Swiss suburb mourns Tina Turner
"Someone like this should live forever," said one of Tina Turner's neighbours who laid flowers outside the rock legend's home in Switzerland on Thursday.
Barbara Burkhalter was among a steady stream of people who came to pay tribute outside her chateau on Lake Zurich, where the 83-year-old queen of rock had lived for nearly three decades.
Turner's death on Wednesday sparked tributes from world leaders and fellow rock icons -- but also from her neighbours in the plush Zurich suburb of Kuesnacht where the star paid for the Christmas decorations.
"I brought flowers and a little card. I really had to come," said Burkhalter, 69.
"We don't hear your voice any more but it's still inside my heart.
"On Tuesday, I saw the garden had no lights on, which is very unusual," the neighbour added. "It was completely dark.
"She was my favourite of all the ladies. I live only four minutes from here. I saw her many times when she went shopping. We loved that she was here but we would never have bothered her."
'Rest in power'
Multiple bunches of flowers had been left by the chateau gates, along with around 40 candles, cards and handwritten messages to the US-born superstar including one saying "Rest in power..."
Besides her music and magnetic stage presence, Turner's overcoming of domestic violence touched many women around the world.
Well-wisher Guia Greaves said she was known locally as a kind person and a good neighbour, discreet and unassuming, who made efforts to learn German and contribute to the community.
"She paid for all the Christmas decorations," Greaves told AFP.
"I don't know how many times I passed here while listening to her songs and said 'Hey, Tina!'
"And I really admire what she symbolised for domestic violence: the way she blossomed with no hate.

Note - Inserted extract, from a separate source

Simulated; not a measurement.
{"formula": "V2Fe3Rh3", "space_group": "Pmmm", "property": "magnetic ground state among collinear orders", "method": {"name": "r²SCAN", "program": "dft", "known_error": "On metals of V to Ni other than oxides and halides in our tests, it told rightly whether a magnet has a net moment or is an antiferromagnet in 82 of 96, made strong magnets' net moments 14% too large on average, and gave moments to 13 of 22 that have no magnetic order. Its competing phases and elements may have used any of our builds. Put on one zero, their energies agreed within 0.13 meV per atom in nine of ten, but about one magnetic run in fifty ended in another state."}, "notes": ["The moments are spins alone, and a site's is that within a sphere whose radius is about 0.4 of its atom's shortest bond.", "A label such as Fe1 counts that element's sites, in the structure's order.", "Moments that are too large can reverse the polarisation's sign, as they do in iron.", "r²SCAN puts the magnetic metals Cr, Fe and Co too low in energy beside many of their compounds, so one that has been made can seem unstable, most of all where that element is among its competing phases.", "In our tests r²SCAN made most magnetic metals' net moments too large, a few by over half. A weak moment can be several times too large, and even a large one may not be real."], "caution": "Some of these results are doubtful; see the notes after them.", "structure": {"cell": {"a": 3.616, "b": 3.785, "c": 7.654}, "sites": [["V", "2q", 0, 0, 0.2517], ["Fe", "1b", 0.5, 0, 0], ["Fe", "1e", 0, 0.5, 0], ["Fe", "1g", 0, 0.5, 0.5], ["Rh", "1d", 0.5, 0, 0.5], ["Rh", "2t", 0.5, 0.5, 0.2436]], "relaxed_in": "r²SCAN", "starting_structure": "a calculated one from the Alexandria database"}, "values": {"magnetic_order": "ferrimagnetic", "kind_of_order_is_decided_in_this_method": true, "net_moment_μB_per_formula_unit": 6.17, "magnetisation_T": 0.69, "site_moments_μB": {"V": -1.57, "Fe1": 2.79, "Fe2": 2.94, "Fe3": 3.07, "Rh1": 0.46, "Rh2": 0.41}, "spin_polarisation_at_fermi_level_percent": -73, "list_of_orders": [{"order": "the ground state's order (spins opposed in none of the Fe1–Fe2 pairs at 2.62 Å, all of the Fe1–V pairs at 2.64 Å, all of the Fe3–V pairs at 2.68 Å and none of the Fe2–Fe3 pairs at 3.83 Å)", "energy_meV_per_magnetic_atom": 0}, {"order": "spins opposed in all of the Fe1–Fe2 pairs at 2.62 Å, none of the Fe1–V pairs at 2.64 Å, all of the Fe3–V pairs at 2.68 Å and none of the Fe2–Fe3 pairs at 3.83 Å (1.1 μB on V)", "energy_meV_per_magnetic_atom": 105}, {"order": "spins opposed in half of the Fe1–Fe2 pairs at 2.62 Å, all of the Fe1–V pairs at 2.64 Å, half of the Fe3–V pairs at 2.68 Å and all of the Fe2–Fe3 pairs at 3.83 Å (0.5 μB on V)", "energy_meV_per_magnetic_atom": 125}]}, "ground_state": {"method": "r²SCAN", "program": "dft", "energy_above_hull_meV_per_atom": 42}, "notes_on_the_results": {"notes": ["By their coarse meshes of k-points, the list's energies can be several meV off.", "The polarisation is averaged over about 0.1 eV, and is negative since it favours the minority spin.", "Spins are parallel out to 2.62 Å, and opposed in all of the Fe1–V pairs at 2.64 Å and in all of the Fe3–V pairs at 2.68 Å.", "This is the lowest state found from 29 collinear starts. The list's distances and energies, per V or Fe atom, are from rougher runs with fewer k-points, on the structure relaxed from parallel spins. Some spins of a parallel start turned over by themselves, so there is no relaxed parallel state to compare with. The list leaves out further states, from +125 up."]}}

"We have now the treasure of her music and we have to keep listening to it."
'She was so strong'
Turner moved to Switzerland in 1995 with her long-time German partner Erwin Bach, 67.
In 2013, three months after marrying Bach and receiving her Swiss passport, Turner relinquished her US citizenship.
The couple had long rented Chateau Algonquin because of restrictions on foreigners owning property.
The grounds have immaculately-manicured hedges and huge colourful bushes in pink and blue hues.
The turreted three-storey white house is shielded from view by towering fir trees.
Jerika Seiler, 48, stood outside to light "a candle for her soul".
The fashion designer said she had met Turner many times in local restaurants over the past 20 years, and one time while driving into her chateau, "she opened the window and said hi and smiled. I was shouting for happiness!" she recalled.
"I went to three (of her) concerts. I just started reading her book a few years ago and any time I see her film I always cry," she said.
"She was so strong. Her message for life, I will miss it. She was great in every way. She will always be simply the best."